Let's create something that will become a legacy. Let's do something, collectively, in hordes, that will be remembered and repeated for the rest of our lives. We can take personal satisfaction in beginning, now, in the present, the new hundred year traditions. I want to stampede with my brethren through dawn streets, unplugging traffic signals, uprooting small trees: basic anarchy until we are jailed. But there will be too many. They will stop some of us sure, but they sacrificed their freedom for the cause. What cause man? We will sit down at board meetings and invent a cause.
I imagine wild screaming youth scaling the sides of office buildings like slithering rodents. Like free climbers. Some will fall to death by gravity and ground but they sacrificed for the cause. The concrete below interrupts brief meditation regarding the feeling of weightlessness. But the brain is dead before it can react to that feeling. The spinning, swirling sky and the view decreasing as height decreases, the max velocity nearly achieved. One is left to think of their life and other moments they felt so weightless, wind through hair. Like first kisses or winning championships or anything from the heart.

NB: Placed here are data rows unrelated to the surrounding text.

Simulation summary

compound	space group	case	functional	remark	result
Ru-Cu compound Ru3Cu	Pmmm, no. 47	-	r2SCAN	-	lowest optical phonon at the zone centre (negative if imaginary) 129.4 cm⁻¹; electron-phonon coupling constant λ 0.848; electrons' mean free path at 300 K 2.782 nm
Mg-Zn-Al compound MgZnAl	P-62m, no. 189	-	PET-OMAD-S (machine-learned potential)	-	lowest optical phonon at the zone centre (negative if imaginary) 109.7 cm⁻¹
CsSnH (cesium tin hydride)	Ama2, no. 40	-	AM05	-	lowest optical phonon at the zone centre (negative if imaginary) 35.47 cm⁻¹
K2Sn2TeSe5	P1, no. 1	-	PBEsol	doubtful: it relaxed to a cell whose proportions differ from the given one's by over 8%	lowest optical phonon at the zone centre (negative if imaginary) 34.73 cm⁻¹; mean electronic relative permittivity 7.622; long-wavelength refractive index (mean over directions) 2.761
TiIrCoGe (titanium iridium cobalt germanide)	I-4m2, no. 119	-	PET-OMat-S (machine-learned potential)	-	lowest optical phonon at the zone centre (negative if imaginary) 116.5 cm⁻¹
Sr-Li-Zn compound SrLiZn	P4/nmm, no. 129	in the SrMgZn lattice	r2SCAN	-	lowest optical phonon at the zone centre (negative if imaginary) 65.06 cm⁻¹
Zn2SnGeP4	I-4, no. 82	-	r2SCAN	-	lowest optical phonon at the zone centre (negative if imaginary) 93.18 cm⁻¹
ZrVP	I4/mmm	-	PBEsol	-	lowest optical phonon at the zone centre (negative if imaginary) 149.2 cm⁻¹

Calculated properties

Mo self-diffusion along the Σ5 (001) twist grain boundary in bcc Mo by GGA-PBEsol (remark: the same calculation in r2SCAN missed its lab check) → V_Mo migration barrier along [310] 0.46 eV, V_Mo migration barrier along [-130] 0.46 eV, self-interstitial migration barrier along [310] (Mo) 0.20 eV, self-interstitial migration barrier along [-130] (Mo) 0.20 eV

Calculated properties

Calculations on In3AlO6 (R3) with SevenNet-0 (machine-learned potential) yield a shear modulus (Hill average) of 64.18 GPa, a Young's modulus (Hill average) of 169.9 GPa, an elastic constant C11 of 278.1 GPa, an elastic constant C12 of 141.5 GPa, an elastic constant C13 of 103.8 GPa and an elastic constant C33 of 212.4 GPa.
With PET-OMAD-S (machine-learned potential), we obtain for rock-salt NbC a shear modulus (Hill average) of 133.9 GPa, a Young's modulus (Hill average) of 343.7 GPa, an elastic constant C11 of 535.1 GPa, an elastic constant C12 of 129.5 GPa and an elastic constant C44 of 100.8 GPa. Experiment gives it a shear modulus of 188 GPa (B1, 300 K), a Young's modulus of 580 GPa, a C11 of 620 GPa (rock salt, single crystal), a C12 of 200 GPa (rock salt, single crystal) and a C44 of 150 GPa (rock salt, single crystal).
With SevenNet-l3i5 (machine-learned potential), we obtain for bcc Fe (Im-3m, No. 229) a shear modulus (Hill average) of 56.68 GPa, a Young's modulus (Hill average) of 143.7 GPa, an elastic constant C11 of 134.7 GPa, an elastic constant C12 of 87.32 GPa, an elastic constant C44 of 100.3 GPa and a Poisson's ratio (Hill average) of 0.268. Measurements on it find a shear modulus of 82 GPa (α, 293 K), a Young's modulus of 210 GPa (99% Fe), a C11 of 237 GPa (α, bcc, single crystal, 298 K), a C12 of 141 GPa (α, bcc, single crystal, 298 K), a C44 of 117 GPa (single crystal, 298 K) and a Poisson's ratio of 0.293 (293 K).
With MACE-MPA-0 (machine-learned potential), we obtain for rock-salt MgS (Fm-3m, No. 225) a shear modulus (Hill average) of 49.29 GPa, a Young's modulus (Hill average) of 121.2 GPa, an elastic constant C11 of 131.4 GPa, an elastic constant C12 of 46.28 GPa, an elastic constant C44 of 54.34 GPa and a Poisson's ratio (Hill average) of 0.230.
First-principles data

We ran HSE06+D3 on a 2D sheet of Zr3S2Se3Te in Cm (2 ML) and found that its cleavage energy is 0.24 J/m2.

When Au8InSn2(1 0 0) surface in C2/m (7.4 Å slab) is calculated with DFT-HSE06 (remark: doubtful: it includes the strain energy of another functional's geometry), the surface energy is 0.48 J/m2.

When the (010) surface of Cs2SnHg2Te4 in C2/m (7.0 Å film) is calculated with WC, the electron affinity is 2.68 eV.

We ran DFT-r2SCAN on Ta2NbCN2(11-20) surface in P3m1 (8.9 Å slab) and found that its mean distance to the nearest neighbour is 2.133 Å, its distance between the film's outermost nuclei is 7.312 Å and its shortest distance between two atoms is 2.001 Å.

When a neutral Sb monovacancy (VSb) in Ga4PAs2Sb in P-4m2 (32 atoms/cell) is calculated with WC, the computed gap between filled and empty levels is 0.000 eV.

We ran DFT-HSE06 on the (110) surface of TiVMoCo in F-43m (6.3 Å film) and found that its work function is 4.61 eV.

When Ga5N2P3(1 0 0) surface in Imm2 (3.6 Å slab) is calculated with DFT-r2SCAN, the surface energy is 0.62 J/m2.

When ScZr2Co(1 0 0) surface in Pnma (15.4 Å slab) is calculated with MACE-MPA-0 (machine-learned potential), the surface energy is 1.68 J/m2.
DFT results

| formula | space group | system | functional | result |
|---|---|---|---|---|
| digallium pentatelluride | Cmc2_1 | two-dimensional structure, 1 layer | MVS | E_vac − E_CBM 3.85 eV |
| Sr6PtBi2 | P-62m | V_Sr^× (11-fold site), 27-atom cell | HSE06 | DOS within ~0.4 eV of E_F 0.509 states/eV per atom |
Computed values

r2SCAN+rVV10 predicts that a film of P2_1/m MoTe2(001) on P2/c LuTaO4(11-1) (remark: this method failed a lab check: work of separation) has an interface separation energy of 0.44 J m-2. r2SCAN+rVV10 gives a film of Pnma TiSi(110) on F-43m TmNiSb(110) (remark: this method failed a lab check: work of separation) an interface separation energy of 2.27 J m-2. r2SCAN+rVV10 gives a film of R-3m Bi4Se3(0001) on C2/m TiO(20-1) an interface separation energy of 1.99 J m-2, a d_min (film–substrate) of 2.54 Å and a contact potential difference Φ(Bi4Se3) − Φ(TiO) of 2.12 eV. r2SCAN+rVV10 predicts that a film of Fd-3m TiW(110) [bcc (110)] on Cmcm ZrGe2(010) has an interface separation energy of 4.06 J m-2, a d_min (film–substrate) of 2.52 Å and a contact potential difference Φ(TiW) − Φ(ZrGe2) of -0.66 eV. r2SCAN+rVV10 gives a film of Cmcm VB(010) on P4_2/nmc HfO2(100) (remark: this method failed a lab check: work of separation) an interface separation energy of 2.40 J m-2. r2SCAN+rVV10 predicts that a film of Pnma GdGaO3(001) on Immm Rb2PtS2(001) has an interface separation energy of 0.37 J m-2, a d_min (film–substrate) of 2.87 Å and an interface dipole potential step ΔV of 0.81 eV. r2SCAN+rVV10 gives Ag(001) on a HfO2(001) (tetragonal zirconia type) substrate (remark: this method failed a lab check: a work of adhesion's change between two substrates) a work of interfacial separation per unit area of 0.70 J m-2, an effective work of adhesion min(W_sep, 2γ_metal) of 0.70 J m-2 and a Young contact angle θY of 117 degrees. r2SCAN+rVV10 predicts that I4/mmm Sr4As2O(101) on P63/mmc LaSeF(0001) has an interface separation energy of 1.41 J m-2, a d_min (film–substrate) of 2.16 Å and an interface dipole potential step ΔV of -0.31 eV.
Within PBE0-D3(BJ), the gas-phase reaction SiH3Cl → SiH2 + HCl is found to have a reaction enthalpy ΔH_r at T = 298 K of 322.8 kJ/mol and an entropy of reaction at 298 K and 1 bar of 143 J/(mol K).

LDA gives a two-dimensional crystal of WS2 [P6_3/mmc] (1L) a calculated bandgap of 2.0 eV. In experiments on WS2 (2H monolayer, P63/mmc), the optical gap is 1.95 eV (monolayer, film, 280 K, photoluminescence).
WC gives the (11-20) Y2CoAgSb2 surface [R3m] (6.8 Å slab) a calculated bandgap of 0.0 eV.
PBE+D3(BJ) predicts that the (010) ordered Ga0.75Al0.25As surface [Cm] (6.1 Å slab) has a calculated bandgap of 0.4 eV. In experiments on Ga0.75Al0.25As (alloy, F-43m), the band gap is 1.81 eV (film, 300 K, direct, reflectivity).
WC gives the (11-20) surface of Na2TaNbO6 [R-3] (8.3 Å film) a calculated bandgap of 2.3 eV.
GW (G0W0@PBE) predicts that In2SeS [Pmn21] has a calculated bandgap of 1.2 eV.
PBE+D3 predicts that a two-dimensional crystal of 4H-GaSe (1L) has a calculated bandgap of 2.2 eV. Experimentally, GaSe (P63mc) has a band gap of 2.3 eV (film, 3 layers, 77 K, scanning tunnelling spectroscopy).
PBE0@PBE predicts that LaSi2NbO8 [I-4m2] has a calculated bandgap of 5.0 eV.
HSE06 predicts that ordered Hf0.75Zr0.25O2 [P-42m] has a calculated bandgap of 6.1 eV.
PBEsol gives the (11-20) PdPtF6 surface [R-3] (5.3 Å slab) a calculated bandgap of 0.0 eV.
HSE06@PBE gives the (100) In3P2As surface [I-4m2] (8.5 Å slab) a calculated bandgap of 1.6 eV.
HSE06 predicts that the (100) In3PAsSb surface [Imm2] (6.5 Å slab) has a calculated bandgap of 0.6 eV.
HSE06@PBE predicts that the (0001) surface of alpha-quartz SiO2 [P3221] (9.1 Å film) has a calculated bandgap of 5.6 eV. Measurements on bulk SiO2 (α-quartz, P3121) find a band gap of 8.9 eV.
r2SCAN predicts that the (111) cubic BaF2 surface [Fm-3m] (18.0 Å slab) has a calculated bandgap of 6.9 eV. When bulk BaF2 (Fm-3m) is measured, the band gap is 10.6 eV (probably a direct gap, at 298 K, by two-photon absorption).
PBEsol gives Nb a calculated bandgap of 0.0 eV. When it is measured, the band gap is 0 eV (a metal, no gap).
PBE+D3(BJ) gives a sheet of TiSnS2Se2 [Cm] (3 layers) a calculated bandgap of 0.0 eV.
PBE+D3(BJ) gives a sheet of BiSbSe2Te [C2/m] (1 layer) a calculated bandgap of 0.9 eV. In the lab, bulk BiSbSe2Te (alloy, R-3m) shows a band gap of 0.16 eV (300 K, onset of infrared transmittance).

First-principles data

| formula | symmetry | system | theory | remark | result |
|---|---|---|---|---|---|
| CdAg2P2S6 | C2/c | sheet, N = 2 layers | DFT (LDA) | - | ionization energy 6.30 eV |
| Al2Ga4N3AsP2 | R3 | - | DFT (PBEsol) | - | DOS within ~0.4 eV of E_F 0.091 states/eV per atom; ΔE_mix vs. R3 Ga4Al2N3P3 and R3 Ga4Al2N3As3 3.150 meV/atom |
| Ga3Cu3S2O4 | P-1 | - | DFT (r2SCAN) | - | conduction-band effective mass 0.34 mₑ |
| Al2V5 | C2/m | (001) facet, t_film = 6.6 Å | hybrid DFT (HSE06) | doubtful: it includes the strain energy of another functional's geometry | specific surface energy 2.63 J/m² |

Computed values

crystal & symmetry & system & functional & result \\
\hline
Be2Cd2S3Te & R3m & - & PET-OMat-S (machine-learned potential) & shear modulus (Hill average) 22.12 GPa; Young's modulus (Hill average) 58.88 GPa; elastic constant C11 81.60 GPa; elastic constant C12 43.56 GPa; elastic constant C13 37.97 GPa; elastic constant C33 126.4 GPa \\
CFe3Zn & Pm-3m & - & HSE06 & volume 11.8 Å³ per atom \\
ZnPbP2 & I-42d & +3% biaxial strain in the (001) plane, other dimensions held & HISS & theoretical band gap 0.66 eV \\
Fe3Co4Ge & P4/mmm & at 4 GPa & r2SCAN & change in volume -1.926 % \\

Computed values

When MgHgSi2P4 (I-4) is calculated with PBEsol, the formation energy is -0.3 eV/atom.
DFT results

Y2MgPt3Si4 in P-4m2; r2SCAN meta-GGA; ρλ product along the least favorable axis: 39.5 ×10⁻¹⁶ Ω m²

Computed values

| formula | symmetry | theory | E_f [eV/atom] |
|---|---|---|---|
| TlK2Sb2 | Pnma | r2SCAN | -0.43 |
| Zn4Ge3Mo3O16 | Pmc21 | r2SCANh | -1.88 |
| In2Y | Cmmm | r2SCAN | -0.57 |
| KCuP | P-6m2 | r2SCAN | -0.33 |
| NaGeNbO5 | P21/c | r2SCAN+rVV10 | -2.44 |
| D03 Mg3Y | - | r2SCAN | -0.10 |
| CaZnAl | Pnma | r2SCAN | -0.34 |
| C3N4 | Cmcm | r2SCAN+rVV10 | 0.26 |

## Cr2 Ge1 Mo1 (space group Ama2), under 6 GPa pressure
PBEsol results
volume: 12 Å³/atom

## Ge3 V1 W4 (space group I4/mcm)
r2SCAN results
volume: 15 Å³/atom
| crystal | space group | method | volume [Å³ per atom] | lab value |
|---|---|---|---|---|
| monoclinic HgTeI | P2_1/c, #14 | r²SCAN+rVV10 | 35.7 | - |
| LuOF | R-3m | r²SCAN+D4 | 13.7 | - |
| rhombohedral GdSbF6 | R3, #146 | r²SCAN+rVV10 | 13.1 | - |
| monoclinic Na2CrO2 | P2_1/m, #11 | r²SCAN | 13.6 | - |
| tetragonal Rb2RuSF4 | P4/mmm, #123 | HSE06+D3 | 22.6 | - |
| monoclinic PTeO3F3 | Cc, #9 | r²SCAN | 15.6 | - |
| rhombohedral Sc6ReO12 | R-3, #148 | r²SCAN | 11.3 | - |
| orthorhombic NiCl3 (nickel trichloride) | Fdd2, #43 | PBE | 22.8 | - |
| trigonal YMg5Pt6Sn3 | P31m, #157 | PBE | 20.1 | - |
| monoclinic Ti5Rh | C2/m, #12 | PBE | 16.3 | - |
| orthorhombic RbYMnTe3 | Cmcm, #63 | r²SCAN+rVV10 | 34.3 | - |
| KTcO(PO4) | Cm | r²SCAN | 15.0 | - |
| trigonal Li2MgS2 | P-3m1, #164 | r²SCANh | 16.0 | - |
| triclinic Cu5Ni2O7 | P1, #1 | r²SCAN | 9.7 | - |
| Li2Y2CdTe5 | P3m1 | HSE06 | 31.2 | - |
| orthorhombic Fe3N2 | Pnma, #62 | r²SCAN | 9.0 | - |
| Na2UF6 | P321 | r²SCAN+U | 12.7 | Na2UF6 (P3): volume 13.01 Å³/atom (diffraction) |
| triclinic Nb4I13Br3 | P1, #1 | r²SCAN+rVV10 | 35.1 | - |
| monoclinic LiAl(SO4)2 (lithium aluminum sulfate) | C2/m, #12 | HSE06 | 11.6 | - |
| rock-salt magnesium sulfide | - | r²SCANh | 17.6 | volume 17.61 Å³/atom (diffraction) |
| orthorhombic Y5Mg7Ga4Si2 | Pmm2, #25 | r²SCAN | 21.7 | - |
| YAuSi | P-6m2 | r²SCAN | 20.8 | YAuSi (P63mc): volume 20.03 Å³/atom (diffraction) |
| Sm2Pt2In | P4/mbm | PBE | 23.4 | - |
| triclinic CoTcO3 | P1, #1 | r²SCAN | 10.6 | - |
| trigonal GdTiSbO6 | P312, #149 | r²SCAN | 12.8 | - |
| monoclinic PdCl2 (palladium(II) chloride) | C2/m, #12 | r²SCAN+rVV10 | 22.6 | PdCl2 (Pnnm): volume 23.33 Å³/atom (diffraction) |
| NiSiTe | P21/c | r²SCAN | 18.0 | - |
| cubic TeO3 (tellurium trioxide) | Fd-3m, #227 | PBE | 16.4 | TeO3 (R-3c): volume 11.27 Å³/atom (diffraction) |
| tetragonal VMnFe3Al3 | P4/nmm, #129 | r²SCAN | 11.8 | - |
| tetragonal Ni4PdPt | P4/mmm, #123 | r²SCAN | 12.2 | - |
| cubic NaCaSb | F-43m, #216 | r²SCAN+rVV10 | 32.9 | - |
| MnBO3 | C2/c | PBE | 9.3 | - |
Computed values

When ordered Hf0.75Zr0.25Se0.75S0.25Te in Cm, No. 8 is calculated with DFT-LDA (remark: doubtful: it includes the strain energy of another functional's geometry), the enthalpy of mixing ΔH_mix from the Cm end members Hf3ZrSe4Te4 and Hf3ZrS4Te4 is 0.814 meV atom⁻¹.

Computed values

Q: What does r²SCAN give for LiNbO3-type InFeO3 (R3c) (-1% biaxial strain in the (11-20) plane) (remark: not the ground state)?
A: The lattice strain perpendicular to the (112̄0) planes is 0.912 %.

Q: What does PBEsol give for Co₅Re₃ (Pmm2) (under biaxial strain of -2.4% in the (010) plane)?
A: The volume per atom is 12 Å³/atom.

Q: What does PBE give for In3Sb2As (P3m1)?
A: The a is 4.591 Å, the length of lattice vector c is 11.24 Å, the mass per unit volume is 5.366 g/cm^3, the mean nearest-neighbour distance is 2.773 Å, the minimum first-shell distance around As is 2.680 Å and the largest As–ligand distance in the first coordination shell is 2.765 Å.

Q: What does SevenNet-l3i5+D3(BJ) (machine-learned potential) give for InGa3Se4 (P3m1) (-1.5% biaxial strain in the (0001) plane) (remark: without LO-TO splitting)?
A: The highest-frequency Γ mode without LO–TO splitting is 285 cm⁻¹.

Task: estimate the r²SCAN result for LiAgNiF4 (P4122).
Answer: maximum spin magnetic moment on a single atom 1.750 Bohr magnetons

Q: What does HSE06@PBE give for PtSnHf₂S₈ (P2/m)?
A: The calculated band gap is 1.5 eV.

Task: estimate the PBE result for AlIn₂P₂Sb (Imm2) (under biaxial strain of +1.5% in the (100) plane).
Answer: calculated band gap 0.0 eV

Q: What does PBE give for Be (P63/mmc)?
A: The electronic DOS in a window of about ±0.2 eV centered on the Fermi energy is 0.068 states/eV per atom.

Task: estimate the rev-vdW-DF2 result for Al₂PSb (P4̄m2) (remark: without LO-TO splitting).
Answer: highest-frequency Γ mode without LO–TO splitting 373 cm⁻¹

Q: What does rigid-ion Morse (force field) give for hexagonal delafossite CuScO₂ (under biaxial strain of +1.6% in the (0001) plane)?
A: The elastic strain energy is 5.266 meV per atom and the mean in-plane stress σ_∥ (positive = tensile) is 4.020 GPa.

Task: estimate the PBEsol result for Sn₃HfO₈ (Cm).
Answer: mass per unit volume 6.458 g/cm^3, mean nearest-neighbour distance 1.994 Å, a 13.02 Å, b 3.973 Å, length of lattice vector c 6.887 Å and cell angle beta (conventional cell) 107.0 degrees

Task: estimate the PBEsol result for BiPtRhAg (F4̄3m).
Answer: electronic DOS in a window of about ±0.2 eV centered on the Fermi energy 0.796 states/eV per atom and mean magnitude of the group velocity on the Fermi surface 3.581 10⁵ m/s

Task: estimate the PET-OMat-S (machine-learned potential) result for ZnPbS2 (R-3m).
Answer: lowest optical phonon frequency at Γ (imaginary shown as negative) -69.47 cm⁻¹

Task: estimate the SevenNet-l3i5 (machine-learned potential) result for In₃GaN₄ (P4̄3m).
Answer: volume per atom 15 Å³/atom

Task: estimate the PBEsol result for AlInScN₃ (Imm2) (uniaxial strain ε = +0.8% along [001]).
Answer: largest Sc–ligand distance in the first coordination shell 2.304 Å and avg. transverse strain ε_T -0.186 %

Q: What does PBE give for HfTiPb₂O₆ (Pmm2)?
A: The formation enthalpy is -2.4 eV atom⁻¹.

Compound	Space group	Functional	Formation energy from the elements [eV atom⁻¹]
Ti4Co3Cu	Pmmm	DFT-PBEsol	-0.32
InHf4N4	I4/m	PET-OMat-S (machine-learned potential)	-1.29
Mg3ZnSe4	R-3m	DFT-PBEsol	-1.04
TaIrGe	F-43m	rev-vdW-DF2	-0.54
FrYTe2	P63/mmc	DFT-PBEsol	-1.36
Sr2SiF8	C2/m	SevenNet-l3i5 (machine-learned potential)	-3.63
MgTiTeO6	P312	DFT-r2SCAN	-2.26
AgAlTeSe	Pm	DFT-r2SCAN	-0.48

Many of us will die simply searching for this cause. Die to the cause rather than physical death. These thoughts are too uncommon and any sense of organization be dashed. No one believes in anarchy anymore. My zippo is pure black now. No design. No purpose. Anarchy is dead. Let's create something else. Something where we can limited the barrage of mind numbing garbage that hovers around our planet like a plague. So many satellites beaming images onto computer screens and all of our phones always know where we are. We can look up our friends and we can catch them in lies. I knew you were with her! A 3 am wednesday night! Where are you? (I think it's best not to meet up. Remembering St Patty's day last year. Dress shirt and tie. Middle fingers, Lauren's apartment. I don't know if the cat existed yet. Weezy. New name now that I forget. Something cuter, warmer. We drank pure Irish brew and laugh jolly at the prospects of the future. Today I will go back in time and read my writings from then and reminisce fully. From this perspective I am just making up details. Possibly distorting the truth (but distorting the truth is entertaining and fun! we are all just actors!)
Kill your impression manager.
He is a bastard and has stifled you for too long. Oppression. Depression. At his conniving hands. He sits at his huge red oak desk with careful wood carvings for the oppressed to look at while sitting, vegetating, in the small chairs, uncomfortable, he provides for you while you have to wait for him to finish up with his afternoon secretary quickie in the master bathroom that she is only allowed to enter if he is allowed to enter her. He smiles a shit eating grin and places his huge hands on your shoulders and scares the living daylights out of you. You heard no approach. "Now about your appearance he says," evil, sardonic, the worst of mankind, "Don't you think people will judge you in negative light if you dress or act that way, if you try to be an individual?"
"I don't care what they think!" you want scream.
"Oh yes, yes you do." That's my job he smirks.
Before you reply he is strangling you, power crazed.